Can't help but Tweet or post about your favorite TV shows? You (and me) are contributing to changing TV times...
For decades, advertisers, programmers, and the media have referred to Nielsen ratings to measure the number of people watching television shows. For those of you who don't know, FYI: Nielsen uses statistical sampling to estimate the number of viewers in the country that are watching a particular show. Advertisers rely on Nielsen’s data to determine rates to pay TV programmers to air their commercials. Networks renew and cancel shows based on Nielsen's results.
As technological advancements continually transform the way people are able to view shows the Nielsen rating model faces the challenge of fairly reflecting and keeping up with a changing television industry. Attitudes towards the success of a show, as defined by Nielsen ratings, are changing for broadcast, basic cable, and premium cable as programmers can directly connect with viewers. Programmers must acknowledge and respond to the unconventional frequencies by which people now view shows and give feedback, including Netflix, time-shifting devices, and Twitter. While Nielsen ratings may be replaced by innovative social media outlets, which offer insight into viewership that ordinary channel screening data can’t reveal, the rating model retains a crucial role in determining advertising dollars for the advertising-based basic cable show in contrast to the subscriber-based premium cable show. Which specific technological advancements are affecting TV?
Social Media: Over 80 percent of internet users visit social networks and blogs. Beginning with the 2013 Fall TV season, Neilsen united with Twitter to intertwine the rating system with social media and to introduce the next evolution of programming- real time feedback loop. The company believed what viewers tweet about on the second screen will affect what happens during the program itself. Nielsen Twitter TV Ratings will even further compliment the traditional TV rating model, and better serve TV advertisers and networks in understanding audience social activity.

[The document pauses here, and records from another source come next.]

Task: estimate the ML-HSE06 + SOC result for In0.1875Al0.0625Ga0.75As/GaAs0.1875Sb0.8125 on InP(001) (remark: this method failed a lab check).
Answer: hole barrier from the first layer into the second -0.61 eV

# Values estimated by a neural network (not first-principles results)

Crystal	Space group	Case	Functional	Remark	E_vac − E_VBM [eV]
trigonal Li2ZrN2 (lithium zirconium nitride)	P-3m1	(0001) surface plane	ML-r2SCAN meta-GGA	-	2.35
monoclinic Cr2Te4O11	P2_1	(100) surface plane	ML-r2SCAN meta-GGA	-	5.79
orthorhombic Ca4Sn3O10	Pbca	(001) surface plane	ML-r2SCAN meta-GGA	-	4.95
orthorhombic Gd3ScAs4O16	Amm2	(013) surface plane	ML-r2SCAN+U	-	7.37
triclinic C16H18Se2	P-1	(001) surface plane	ML-r2SCAN+rVV10	-	4.64
LiAl2PS2	Pnnm	(010) surface	ML-r2SCAN+rVV10	-	5.37
orthorhombic Ra4P2O	Cmce	(010) surface plane	ML-r2SCAN+rVV10	-	2.68
CrSm2O6	Pnnm	(310) surface	ML-r2SCAN meta-GGA	4f levels left out	6.39
orthorhombic La3AlSe6	Cmc2_1	(110) surface plane	ML-r2SCAN+rVV10	-	5.05
Li4Mg8BiTe4As3	P1	(201) surface	ML-r2SCAN+rVV10	-	4.76
orthorhombic Th5PbO12	Pca2_1	(100) surface plane	ML-r2SCAN meta-GGA	-	6.09
tetragonal ordered Ga0.25Al0.75Sb	I-42m	(102) surface plane	ML-r2SCAN meta-GGA	-	5.02
monoclinic CrAs2O7	P2_1	(001) surface plane	ML-r2SCAN+U+rVV10	-	8.76
La6Cr2Bi3IrO18	P3m1	(0001) surface	ML-r2SCAN meta-GGA	-	3.39
KTaWN4	P-3	(0001) surface	ML-r2SCAN+rVV10	-	4.63
triclinic Sr2La8SnSi5O26	P1	(1-10) surface plane	ML-r2SCAN meta-GGA	-	5.60
monoclinic MgGeO3 (magnesium metagermanate)	P2_1/m	(11-2) surface plane	ML-r2SCAN meta-GGA	-	7.34
Pb8I2O15	P-31m	(0001) surface	ML-r2SCAN meta-GGA	-	5.77
orthorhombic SrHf2O5	Fddd	(110) surface plane	ML-r2SCAN meta-GGA	-	5.85
orthorhombic Nb2Al2SnMo2O10	Ama2	(120) surface plane	ML-r2SCAN meta-GGA	-	4.53
rhombohedral Ba2NiTe3O12	R-3m	(10-11) surface plane	ML-r2SCAN+U	-	5.18
orthorhombic (PO2)SbF6	Cmmm	(010) surface plane	ML-r2SCAN+rVV10	-	9.89
PdCO4	Pmn21	(010) surface	ML-r2SCAN meta-GGA	-	7.85
CdZn3TeSe3	R3m	(11-20) surface	ML-r2SCAN+rVV10	-	5.70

Within ML-r²SCAN on a learned potential's paths, vacancy-mediated Pt self-diffusion in tetragonal TaPt6In (P4/mmm, No. 123) (path: the easiest) is found to have a migration barrier of 1.70 eV.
# Predictions of a model fitted to DFT for real and hypothetical materials (not first-principles results)

* a-LuPrO₃ gate dielectric on GaN: ML-r2SCAN with hybrid band edges (remark: a learned potential made the glass; this method failed a lab check; 4f levels left out) conduction band discontinuity (LuPrO₃ relative to GaN) 1.44 eV
* a-Al₀.₈Ga₀.₂O₁.₂₉N₀.₁₄ gate dielectric on GaN: ML-r2SCAN with hybrid band edges (remark: a learned potential made the glass; this method failed a lab check) conduction band discontinuity (Al₀.₈Ga₀.₂O₁.₂₉N₀.₁₄ relative to GaN) 1.82 eV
crystal; space group; functional; reflectance below the gap
CaSnF6; R-3; ML-HSE06 hybrid DFT; 0.0256
Dy5La3O12; R3; ML-r2SCAN and HSE06; 0.102
Ag2BaCa3P5Pa; P-3m1; ML-HSE06 hybrid DFT; 0.275
NO5V; Im-3m; ML-HSE06 hybrid DFT; 0.084
Cu3GeO4; P21/c; ML-HSE06 hybrid DFT; 0.138
Br7LaSn; P21/c; ML-r2SCAN meta-GGA; 0.101
ZrH2Te; R3m; ML-HSE06 hybrid DFT; 0.368
Ag2SSiSrTe3; P1; ML-HSE06 hybrid DFT; 0.214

Online streaming sites: Hulu and Netflix users are increasing TV viewing more than any other content offered. Nielsen’s high-tech edge has been threatened by the ability of DVR services, or TV providers, to gather screening information from their own devices–programmers and advertisers can get data directly from TiVo or DVR.
Ad Viewership: Online advertising has increased by more than double television advertising over the past six years. Unfortunately, online viewership will not generate the amount of revenue for programmers as would if most people were sitting and watching it on live TV through every commercial ad break. Streaming videos online typically spurs a minute-long ad, compared to the quarter of an hour of commercials in broadcast TV. Online TV services target the audience and can even offer viewers the choice of ads.
Mobile Devices: Research displays that 85 percent of tablet or smartphone owners use their device while watching TV. Additionally, the omnipresence of online usage, on phones, computers and tablets, has offered choices for viewing shows to re-establish the new norm of TV watching- ironically not via a TV.
The television industry is placing far more importance on Facebook and Twitter to analyze trends. Netflix, Hulu, apps, and even downloaded episodes of shows are currently popular options in streaming TV for the modern generation of viewers. The social buzz of a show, included those streamed online through unconventional devices, may now be more informative for programmers to understand the demographics of and response to a show- especially as it being viewed live on television- than Nielsen ratings could be. While ratings let broadcast, cable, and premium cable shows know the amount of viewers watching, which is a necessity to keep a show running, the technological viewing methods online more easily identify the viewers and their demographic characteristics.